Since then, NATO has regularly declared that its door remains open and periodically admitted new members in the western Balkans. But in practice, it has deferred any prospect of accession for Ukraine and Georgia indefinitely.
The reality is that none of those countries are remotely ready to join either the EU or NATO. What’s more, public opinion in the “gray zone” is as deeply divided over the idea as it is in the West, and a significant number of Western European governments would not want them to join.
So why not simply acknowledge this reality and take the false prospect of Euro-Atlantic integration off the table, if not forever then for the foreseeable future?
Doing so would remove any rational basis for Russian fears of encirclement. In return, Moscow would have to commit to end its military support for rebels from Donbas to Transnistria, Abkhazia and South Ossetia and cooperate with OSCE mediation to terminate frozen conflicts in the region.
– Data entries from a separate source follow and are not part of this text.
{"compound": "tetragonal ordered AlSb0.5As0.5", "space_group": "P-4m2", "system": "SL with (m, n) = (2, 2)", "method": "DFT-PBEsol", "bulk modulus [GPa]": 62}
{"compound": "GeSSe", "system": "sheet", "method": "DFT (LDA)", "ΔEf [eV per atom]": -0.20}
{"compound": "NbNI", "system": "sheet, two layers, parallel, I over Nb", "method": "rev-vdW-DF2", "DOS near EF (about ±0.2 eV) [states/eV per atom]": 0.545}
{"compound": "cubic ordered Ba0.5Sr0.5HfO3", "space_group": "Fm-3m", "method": "DFT-PBEsol", "a-axis length [angstrom]": 8.252, "density ρ [g/cm³]": 8.012, "mean nearest-neighbour (NN) spacing [angstrom]": 2.234, "mean Hf–neighbor distance (6 nearest neighbors) [angstrom]": 2.063}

| Crystal | Case | Functional | Remark | Mean length of the stretching bonds [Å] |
|---|---|---|---|---|
| (101) surface of α-cristobalite SiO₂ with 4.9 NH₂ groups per nm² | band of the antisymmetric C-H stretch of CH3 bonded to Si (6 modes per cell) at the reacting site after the step N-H* + SiMe3(NMe2) → N-SiMe3* + HNMe2, simulation cell of 1.6 nm² | rev-vdW-DF2 | one of several forms of this termination; the product may have lower forms | 1.103 |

First-principles data

1. MoCrCl₄F₂ (#83): r2SCAN meta-GGA magnetisation μ0M in r2SCAN 0.00 T
2. Ta2VIr3 (P63/mmc): r2SCAN meta-GGA energy of formation -0.6 eV/atom
3. In₂Lu₄O₉ (#12): HSE06 hybrid DFT calculated band gap 4.2 eV
4. Ir₃Os₆Ta (#11): GGA-PBE net moment 0.0 μB/atom
5. CaO₄ (#12): r2SCAN meta-GGA energy of formation -1.2 eV/atom
6. LuSF (#129): r2SCAN meta-GGA bulk modulus 122 GPa
7. Ba₂Na₁₀O₇ (#8): r2SCAN meta-GGA calculated band gap 2.3 eV
8. Hf₂CaSrO₆ (#26): r2SCAN meta-GGA density 7.31 g/cm³, energy above competing phases 10 meV/atom, cohesive energy 7.01 eV/atom
9. MoLu₂O₆ (#142): r2SCAN meta-GGA energy of formation -3.1 eV/atom
10. PtNiF₆ (#148): r²SCAN+U calculated band gap 2.8 eV
11. Lu2Co3Rh3B4 (P2/m): r2SCAN meta-GGA density 10.43 g/cm³, energy above competing phases 34 meV/atom, cohesive energy 5.92 eV/atom, states at Fermi level 0.28 per eV per atom
12. Mo₂FeMgO₈ (#12): r²SCAN+U energy of formation -2.1 eV/atom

With r2SCAN+U, we obtain for AlTi$_2$O$_4$ (space group #82) an electron eff. mass (ab plane) of 3.2 m₀ and an effective electron mass in the c direction of 1.4 m₀.
Calculations on UPt2Si2 (space group P4/nmm) with r²SCAN yield an electron occupation of the 3p subshell per silicon atom of 2.7 and an occupied Si 3p band centre relative to E$_F$ of -4.25 eV.
Calculations on Mg$_6$Ag$_3$Ga (space group #11) with r²SCAN yield an average Bader charge of Mg of 1.45 e, an average Bader charge of Ag of -2.12 e and an average Bader charge of Ga of -2.33 e.
With r²SCAN, we obtain for SrNi$_{10}$P$_6$ (space group #62) a CIE L* of 78, an a* of 1, a b* of 6 and a metric chroma C*$_{ab}$ of 6.
Calculations on C$_{13}$H$_{17}$NO$_2$Se (space group #2) with r2SCAN+rVV10 yield a calculated smallest direct band-gap energy E$_g$,dir of 2.22 eV.
Calculations on Sr$_2$Cu$_5$Si$_3$ (space group #72) with r²SCAN yield a real part of the relative permittivity at 633 nm of -8.0 and an imaginary dielectric function ε$_2$(633 nm) of 13.
With GW (G0W0@HSE06), we obtain for BaIr$_2$O$_6$ (space group #162) a calculated smallest direct band-gap energy E$_g$,dir of 1.63 eV, a quasiparticle weight at the valence band maximum of 0.74 and a quasi-particle pole strength at the conduction band bottom of 0.74.
Calculations on Ba$_6$AsP$_3$ (space group #146) with r2SCAN+rVV10 yield an energy above the convex hull of 70 meV per atom, an E$_{coh}$ per atom of 3.92 eV/atom and a crystallographic density D$_x$ of 3.98 g/cm3.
DFT results

We ran r2SCAN meta-GGA on ReY6O12 (R-3) and found that its mean atomic spin moment of rhenium including its induced spin density is 1 μB. We ran r2SCAN meta-GGA on Fe6Sc12Sb (Im-3) and found that its density of electronic states at ε_F is 0.93 per eV per atom. When AlAgSc (P-6m2) is calculated with r2SCAN meta-GGA, the reflectivity at 450 nm is 44 %, the reflectivity at 550 nm is 50 %, the reflectivity at 633 nm is 59 % and the reflectivity at 650 nm is 60 %. We ran r2SCAN meta-GGA on Rb3CmV2O8 (P-3m1) and found that its vanadium 3d occupation number per atom is 3.0, its occupied V 3d band center relative to the valence band maximum is -3.49 eV, its oxygen 2p occupation number per atom is 4.9 and its occupied O 2p band center relative to the valence band maximum is -2.44 eV.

DFT results

Q: What does HSE06@PBE give for the (11-20) face of Cd2SeTe in #156 (6.8 Å film)?
A: The electron affinity (EA) is 3.79 eV.

Task: estimate the AM05 result for the (10-10) face of Ba3BiN in #194 (13.5 Å film).
Answer: electron affinity (EA) 1.70 eV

DFT results

Compound & Space group & Case & Theory & Theoretical electronic band gap [eV] & experiment \\
\hline
cubic perovskite CsCdF3 & Pm-3m & - & PBE+SOC & 3.21 & - \\
KNaTe & Pnma & (001) surface, 9.4 Å film & HSE06@PBE & 2.47 & - \\
M'-YTaO4 (010) & #13 & 5.4-Å-thick slab & HSE06@PBE & 6.64 & YTaO4 (P2/c): optical gap 5.1 eV (at an unstated temperature, from absorption and luminescence, on a powder) \\
ZrTiO4 (001) & #12 & 14.5-Å-thick slab & PBEsol & 2.91 & bulk ZrTiO4 (alloy, Pbcn): band gap 3.65 eV (diffuse reflectance at room temperature) \\
PdNiGeSi (001) & #4 & 11.1-Å-thick slab & r2SCAN & 0.00 & - \\
face-centered cubic Co (111) & - & 16.2-Å-thick slab & PBE & 0.00 & bulk Co (A1, Fm-3m): band gap 0 eV (metallic, no gap) \\
cubic diamond (C) & - & (111) surface, H-passivated thin film, t = 16.5 Å & SCC-DFTB+LJ (tight binding) & 7.05 & bulk C (diamond, Fd-3m): band gap 5.4 eV (0 K) \\
Na2Ag2SeS & P4mm & - & PBE & 0.24 & - \\
Pb2HfTiO6 & #38 & - & PBE0 & 4.08 & - \\
orthorhombic GeSe & - & 2D form, 1 monolayer & HSE06 & 1.59 & GeSe (Pnma): band gap 1.26 eV (nanostructure, 4 layers, diffuse reflectance) \\
PtPdCo2 & Pmmm & (110) surface, 8.7 Å film & WC & 0.00 & - \\
RhAl3 (111) & #221 & 8.9-Å-thick slab & LDA & 0.00 & - \\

Calculated properties

- diamond cubic Si (Fd-3m), B on Si's site next to a vacancy of Si, charge 0, spin 1/2, about Cs symmetry, nucleus: Si with 3 Si at 2.37 to 2.47 Å, 3.7 Å from the atom with the most spin, mean of 2 alike: DD-PBE0 on HSE06 geometries (remark: the isotropic part lacks core polarization) isotropic hyperfine constant a(²⁹Si) -48.1 MHz, silicon-29 dipolar hyperfine coupling constant (A∥ − A_iso)/2 -3.19 MHz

Rather than joining NATO, perhaps a better model for countries in the region is that of Finland, which was neutral during the Cold War and respected its Soviet neighbor’s foreign policy interests but remained a fully functioning independent democracy and market economy. Or the more recent example of Armenia, which was able to stage a democratic revolution in 2018 while preserving a Russian base on its soil.
It’s hard to imagine a formal agreement along such lines, not least because NATO could hardly unsay now what it rashly declared in 2008 without losing face. Nor would Washington or Brussels want to be seen to cut a deal on the fate of the “gray zone” behind the backs of the peoples concerned. Governments in Central Europe and the Baltic states would noisily denounce any closing of NATO or EU doors as a betrayal of their freedom-seeking neighbors.
But the next U.S. president, after consultation with the leaders of Germany, France and the U.K., might give Putin a private assurance that he would not pursue NATO enlargement in the “gray zone” and would prolong existing arms control agreements, provided Russia put an end to the various “frozen conflicts” in Eastern Europe, called off provocative buzzing of neighbors’ air and sea space, and complied with nuclear missile limits.
Whether Putin would see such a détente as being in his interest is far from clear. He could declare victory in having brought an end to NATO’s eastward enlargement. But for reasons of prestige it’s hard to imagine him reversing the annexation of Crimea, even though it has come at a high cost in the form of heavy sanctions on the Russian economy and subsidies on the ground — and for little strategic benefit, since the Russian Black Sea navy was based in Sevastopol anyway.
At the very least, a more realistic and less ideological Western policy on the “gray zone” might change the calculus in Moscow by offering carrots as well as sticks. And it might make Putin more inclined to let the people of Belarus have their democratic way.